(EXERCISE DIRECTIONS) For the listing below, print exactly the lines from the line with "Au3Ba4Ge20 (Pm-3n) by" to the line with "CaB4O7 (P21/c) by", both included, and nothing beyond them.
☆ ☆ ☆ ☆ ☆
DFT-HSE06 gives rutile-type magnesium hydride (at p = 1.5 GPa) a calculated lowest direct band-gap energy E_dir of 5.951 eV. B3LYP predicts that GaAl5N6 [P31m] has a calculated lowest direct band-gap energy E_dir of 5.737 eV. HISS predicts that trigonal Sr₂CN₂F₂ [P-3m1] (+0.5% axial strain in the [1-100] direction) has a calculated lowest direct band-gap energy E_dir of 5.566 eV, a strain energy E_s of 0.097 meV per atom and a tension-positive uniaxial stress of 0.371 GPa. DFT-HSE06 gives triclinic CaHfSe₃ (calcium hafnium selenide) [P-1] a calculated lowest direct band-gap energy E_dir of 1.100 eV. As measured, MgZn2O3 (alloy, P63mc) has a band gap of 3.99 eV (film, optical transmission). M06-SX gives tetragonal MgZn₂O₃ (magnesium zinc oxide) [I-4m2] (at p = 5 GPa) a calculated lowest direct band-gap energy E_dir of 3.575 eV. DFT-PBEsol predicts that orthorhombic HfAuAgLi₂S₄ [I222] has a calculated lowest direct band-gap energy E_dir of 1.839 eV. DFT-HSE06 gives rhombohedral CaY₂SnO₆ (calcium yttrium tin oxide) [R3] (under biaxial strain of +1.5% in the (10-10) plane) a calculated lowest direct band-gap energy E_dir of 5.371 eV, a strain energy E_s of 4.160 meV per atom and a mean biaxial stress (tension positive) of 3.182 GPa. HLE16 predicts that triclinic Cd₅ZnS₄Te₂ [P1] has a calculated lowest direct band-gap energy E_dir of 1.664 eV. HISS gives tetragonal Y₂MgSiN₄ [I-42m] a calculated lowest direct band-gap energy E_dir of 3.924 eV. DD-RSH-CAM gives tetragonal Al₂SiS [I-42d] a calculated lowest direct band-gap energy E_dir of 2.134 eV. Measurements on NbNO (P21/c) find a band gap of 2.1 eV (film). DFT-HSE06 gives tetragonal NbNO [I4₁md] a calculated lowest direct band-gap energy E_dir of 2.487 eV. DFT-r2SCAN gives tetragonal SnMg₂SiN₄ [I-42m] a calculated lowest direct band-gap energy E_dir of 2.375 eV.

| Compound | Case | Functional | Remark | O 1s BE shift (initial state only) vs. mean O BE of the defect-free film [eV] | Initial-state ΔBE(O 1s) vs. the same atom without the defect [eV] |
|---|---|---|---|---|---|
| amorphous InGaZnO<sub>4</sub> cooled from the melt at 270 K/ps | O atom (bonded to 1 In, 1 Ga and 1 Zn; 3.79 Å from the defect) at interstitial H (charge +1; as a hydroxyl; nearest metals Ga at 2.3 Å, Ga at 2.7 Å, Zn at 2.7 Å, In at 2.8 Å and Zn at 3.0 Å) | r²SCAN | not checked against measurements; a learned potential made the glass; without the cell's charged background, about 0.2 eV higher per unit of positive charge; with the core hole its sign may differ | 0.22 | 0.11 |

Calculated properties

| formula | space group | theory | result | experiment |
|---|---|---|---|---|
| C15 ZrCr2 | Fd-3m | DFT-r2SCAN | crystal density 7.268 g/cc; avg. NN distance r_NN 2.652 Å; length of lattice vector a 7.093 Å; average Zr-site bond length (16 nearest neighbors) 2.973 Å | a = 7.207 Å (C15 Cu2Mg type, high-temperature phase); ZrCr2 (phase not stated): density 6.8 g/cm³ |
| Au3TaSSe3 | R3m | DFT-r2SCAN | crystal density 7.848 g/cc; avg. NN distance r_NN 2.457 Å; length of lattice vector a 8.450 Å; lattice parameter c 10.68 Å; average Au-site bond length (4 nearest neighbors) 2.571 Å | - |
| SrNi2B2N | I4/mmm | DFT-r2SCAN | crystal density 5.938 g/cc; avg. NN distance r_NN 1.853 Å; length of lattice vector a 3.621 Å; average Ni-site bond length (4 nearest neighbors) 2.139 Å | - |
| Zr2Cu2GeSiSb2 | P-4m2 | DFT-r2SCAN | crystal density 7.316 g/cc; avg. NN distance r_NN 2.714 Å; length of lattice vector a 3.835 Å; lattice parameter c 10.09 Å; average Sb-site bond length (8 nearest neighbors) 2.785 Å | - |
☆ ☆ ☆ ☆ ☆
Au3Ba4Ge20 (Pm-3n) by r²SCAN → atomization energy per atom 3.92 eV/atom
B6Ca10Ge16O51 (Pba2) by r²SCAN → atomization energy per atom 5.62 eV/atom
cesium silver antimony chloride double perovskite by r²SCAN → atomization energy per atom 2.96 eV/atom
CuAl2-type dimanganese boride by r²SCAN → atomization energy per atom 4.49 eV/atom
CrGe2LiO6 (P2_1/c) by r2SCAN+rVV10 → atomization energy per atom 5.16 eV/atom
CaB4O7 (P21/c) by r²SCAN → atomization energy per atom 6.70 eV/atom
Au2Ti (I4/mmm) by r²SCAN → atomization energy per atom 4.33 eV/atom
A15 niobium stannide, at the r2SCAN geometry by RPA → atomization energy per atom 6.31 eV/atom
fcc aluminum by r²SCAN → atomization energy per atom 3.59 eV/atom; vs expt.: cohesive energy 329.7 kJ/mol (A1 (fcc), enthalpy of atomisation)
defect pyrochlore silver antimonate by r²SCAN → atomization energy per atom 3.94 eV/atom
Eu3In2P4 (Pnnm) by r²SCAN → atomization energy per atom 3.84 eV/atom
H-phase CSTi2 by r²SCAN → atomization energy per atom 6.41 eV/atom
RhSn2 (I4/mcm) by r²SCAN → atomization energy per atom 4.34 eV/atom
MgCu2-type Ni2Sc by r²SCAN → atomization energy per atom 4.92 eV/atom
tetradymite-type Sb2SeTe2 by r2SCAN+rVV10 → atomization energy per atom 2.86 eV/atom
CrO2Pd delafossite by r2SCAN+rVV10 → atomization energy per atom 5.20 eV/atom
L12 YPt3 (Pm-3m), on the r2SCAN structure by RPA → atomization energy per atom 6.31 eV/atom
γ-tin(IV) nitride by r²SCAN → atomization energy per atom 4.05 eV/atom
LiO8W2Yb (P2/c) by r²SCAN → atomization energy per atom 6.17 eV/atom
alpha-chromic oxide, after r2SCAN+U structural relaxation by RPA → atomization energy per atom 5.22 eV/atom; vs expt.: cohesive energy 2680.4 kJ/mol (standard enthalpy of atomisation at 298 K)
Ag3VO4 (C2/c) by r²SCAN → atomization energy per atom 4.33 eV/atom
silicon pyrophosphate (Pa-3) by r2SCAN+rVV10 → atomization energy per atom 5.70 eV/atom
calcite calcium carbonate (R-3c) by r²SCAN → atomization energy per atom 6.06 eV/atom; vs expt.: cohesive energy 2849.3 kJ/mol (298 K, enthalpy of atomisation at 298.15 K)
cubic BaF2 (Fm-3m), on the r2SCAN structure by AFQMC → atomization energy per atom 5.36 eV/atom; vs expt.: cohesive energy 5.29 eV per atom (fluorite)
☆ ☆ ☆ ☆ ☆
(SOLUTION TO THIS EXERCISE)
Au3Ba4Ge20 (Pm-3n) by r²SCAN → atomization energy per atom 3.92 eV/atom
B6Ca10Ge16O51 (Pba2) by r²SCAN → atomization energy per atom 5.62 eV/atom
cesium silver antimony chloride double perovskite by r²SCAN → atomization energy per atom 2.96 eV/atom
CuAl2-type dimanganese boride by r²SCAN → atomization energy per atom 4.49 eV/atom
CrGe2LiO6 (P2_1/c) by r2SCAN+rVV10 → atomization energy per atom 5.16 eV/atom
CaB4O7 (P21/c) by r²SCAN → atomization energy per atom 6.70 eV/atom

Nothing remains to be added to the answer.